While facilitating a career transition group recently, the discussion of finding our life’s work surfaced. As the dialogue unfolded, the conversation turned toward the pros and cons of entrepreneurship versus traditional job employment—including the issue of money.
After the session, a member of the group approached me with questions. She was curious about how I had transitioned back into consulting after being laid off from a full-time job:
“So this is what you do now for work? Run this group?”
“Yes,” I replied. “It’s one of the things I do.”
She smiled. “Oh, so you get paid for this?”
Her smile faded. “So…what exactly do you do for money?”
“I do many things,” I answered. “Some of which pay me in money; others pay me in knowledge, gratitude, or appreciation—like leading this group.”
She looked bewildered, her eyes widening. “But don’t you worry about money?”
“Nope. Money will always come and go,” I explained. “I just stay focused on what brings me satisfaction and the money always shows up, eventually.”
She then smiled kindly. “Oh cool.”
Whether it’s something we embrace or eschew, money is an essential part of our lives. And more critical than cash itself is what we think about those greenbacks. Our attitudes about abundance are far more important than the manifestations of it.
Many of our core beliefs about money come from our parents and family. Other money ideas have been implanted by friends and people we trust. Once we’ve established core beliefs, the momentum of these thoughts can be difficult to change.
Attitudes about money serve us well when they align with prosperity and abundance. But focus on lack and scarcity can work against us.
Reflecting on that earlier conversation, I realized that my relationship with money has changed over time. The key to this shift was learning to redefine the word income.
Dictionary.com cites a few definitions for the word income: The first as “monetary payment received for goods or services;” and another being, “a coming in” (duly noted as an archaic or antiquated definition of income).
So if income = coming in, we can assume that this means anything coming to us.
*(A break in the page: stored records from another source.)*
{"formula": "AlGa2Fe6(1 0 0) surface", "sg": "#12", "case": "film 3.9 angstroms in thickness", "xc": "GGA-PBEsol", "largest spin moment on one atom [μB]": 2.892}
{"formula": "Eu2PBr(10-10) surface", "sg": "#166", "case": "film 6.1 angstroms in thickness", "xc": "HSE", "largest spin moment on one atom [μB]": 6.931}
{"formula": "MnY2Se4", "sg": "#141", "xc": "mBEEF", "largest spin moment on one atom [μB]": 4.473}
{"formula": "CrNaCs2F6(1 1 0) surface", "sg": "#225", "case": "film 6.1 angstroms in thickness", "xc": "LDA+U", "largest spin moment on one atom [μB]": 2.817}
{"formula": "AlMnTlF6", "sg": "#149", "xc": "vdW-DF2", "largest spin moment on one atom [μB]": 4.546}
{"formula": "Na2K3I5", "sg": "#71", "case": "substitutional sulfur impurity at the iodine site (SI) (next to 4 K and 2 Na), 1-in-15 replacement", "xc": "HSE", "remark": "doubtful: two programs disagree under PBEsol", "largest spin moment on one atom [μB]": 0.819}
{"formula": "rorisite (CaFCl)", "sg": "#129", "case": "substitutional selenium impurity at the chlorine site (SeCl), doped at 1 in 8, biaxially strained by +1.2% in the (001) plane", "xc": "GGA-PBEsol", "remark": "doubtful", "largest spin moment on one atom [μB]": 0.578}
{"formula": "Cr2TeO6", "case": "(001) slab, film thickness ~9 Å", "xc": "rMGGAC", "largest spin moment on one atom [μB]": 2.878}
{"formula": "dipotassium hexabromoosmate(1 1 0) surface", "sg": "#12", "case": "film 11.7 angstroms in thickness", "xc": "HSE", "largest spin moment on one atom [μB]": 1.474}
{"formula": "LaYMo2O8", "sg": "I-4m2", "xc": "MS0", "largest spin moment on one atom [μB]": 0.736}
{"formula": "Ni2P2O7", "sg": "C2/m", "case": "(110) surface, 5.0 Å film", "xc": "GGA-PBEsol", "remark": "not the ground state", "largest spin moment on one atom [μB]": 1.562}
{"formula": "CdVI4", "sg": "#12", "case": "2D sheet, 2-layer", "xc": "v2-sregTM", "largest spin moment on one atom [μB]": 2.592}
{"formula": "NiO2F(1 1 0) surface", "sg": "#20", "case": "film 4.0 angstroms in thickness", "xc": "HSE", "largest spin moment on one atom [μB]": 1.596}
{"formula": "Ba4MgCuGe4O14", "sg": "P-4", "xc": "vdW-DF2", "largest spin moment on one atom [μB]": 0.613}
{"formula": "YCr4Cu3O12", "sg": "Im-3", "xc": "HSE", "remark": "doubtful", "largest spin moment on one atom [μB]": 2.281}
{"formula": "Cd2UO5", "sg": "#15", "case": "neutral uranium self-interstitial (U_i), 32-atom supercell", "xc": "GGA-PBEsol", "remark": "doubtful", "largest spin moment on one atom [μB]": 1.178}
{"formula": "Ti3Cu2O8", "sg": "#12", "xc": "EV93", "remark": "not the ground state", "largest spin moment on one atom [μB]": 0.613}
{"formula": "CrZnScO4", "sg": "#74", "xc": "r²SCAN", "largest spin moment on one atom [μB]": 2.544}
{"formula": "MnSrTeO6(11-20) surface", "sg": "#149", "case": "film 5.1 angstroms in thickness", "xc": "BEEF-vdW", "largest spin moment on one atom [μB]": 2.539}
{"formula": "SrNi2F6", "sg": "P-31m", "xc": "WC", "largest spin moment on one atom [μB]": 1.681}
{"formula": "MnB2SnO6", "sg": "#148", "xc": "DFT-LDA", "largest spin moment on one atom [μB]": 4.458}
{"formula": "Ga2GeO5", "sg": "#58", "case": "substitutional niobium impurity at the germanium site (NbGe), 1-in-4 replacement", "xc": "GGA-PBEsol", "remark": "doubtful: differences from other cells or methods may come from unequal k-meshes, smearings or other settings", "largest spin moment on one atom [μB]": 0.073}
{"formula": "CuSO4", "sg": "P-42c", "case": "(101) surface, 7.9 Å film", "xc": "r²SCAN", "largest spin moment on one atom [μB]": 0.632}
{"formula": "NiIrO4(0 0 1) surface", "sg": "#13", "case": "film 5.0 angstroms in thickness", "xc": "HSE", "largest spin moment on one atom [μB]": 1.598}
{"formula": "Hf4Se", "case": "(100) slab, around 8 angstroms thick, outermost hafnium swapped out for titanium", "xc": "HSE12s", "largest spin moment on one atom [μB]": 1.424}
{"formula": "Pd3MnMg2(10-10) surface", "sg": "#164", "case": "film 3.8 angstroms in thickness", "xc": "HSE", "remark": "not the ground state; doubtful: the result may have an error that comes from the set-up or the analysis", "largest spin moment on one atom [μB]": 4.476}
{"formula": "NiCa6As2", "sg": "#189", "case": "neutral vacant calcium site (VCa) (11-fold site), 27-atom supercell", "xc": "r²SCAN", "largest spin moment on one atom [μB]": 0.230}
{"formula": "indium orthoniobate", "sg": "#13", "case": "substitutional silver impurity at the indium site (AgIn), 25% Ag doping", "xc": "r²SCAN", "largest spin moment on one atom [μB]": 0.785}
{"formula": "VMgO3(1 1 0) surface", "sg": "#63", "case": "film 14.0 angstroms in thickness", "xc": "DFT-LDA", "largest spin moment on one atom [μB]": 0.958}
{"formula": "FeSrO2Cl", "sg": "#12", "xc": "HSE", "remark": "not the ground state", "largest spin moment on one atom [μB]": 4.039}
{"formula": "Fe5Co3Pd2", "sg": "P4/mmm", "case": "(101) surface, 5.4 Å film", "xc": "HSE", "remark": "doubtful: the result may have an error that comes from the set-up or the analysis", "largest spin moment on one atom [μB]": 3.475}
{"formula": "FeLiO3", "sg": "#1", "xc": "vdW-DF-cx", "remark": "not the ground state", "largest spin moment on one atom [μB]": 2.233}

With this definition, it is easier to see beyond the dollars and cents. Income can be attention, validation, appreciation, or even a hug. When we are receiving anything, we are bringing it into our experience—it’s coming in.
If we can change our definition of the word income, we can also change our attitude about money. Like learning how to work with a boss we don’t like by deliberately recognizing what we appreciate about them, we can also find peace in our relationship with money.
Are you hot under the collar over finances? Try these tips to feel cooler about cash:
Understand the purpose of money. Money is currency for trade—the transfer of goods, ideas, and services. We spend money in exchange for an item or an experience we want. Similarly, we receive money in exchange for products or services. But this is only one piece of the pie. Giving and receiving money is an energetic transaction—and when we treat it as such, we can learn the value of spending and receiving energy wisely.
Go with the cash flow. Unless you have access to an inexhaustible supply (and if you do, please contact me), money ebbs and flows like ocean tides—sometimes we have more, sometimes less. Money comes in and money goes out. It is fluid, dynamic, and flexible. This is why we call some things “liquid” assets. We can also learn to delay our gratification by setting money aside for special events or rainy days.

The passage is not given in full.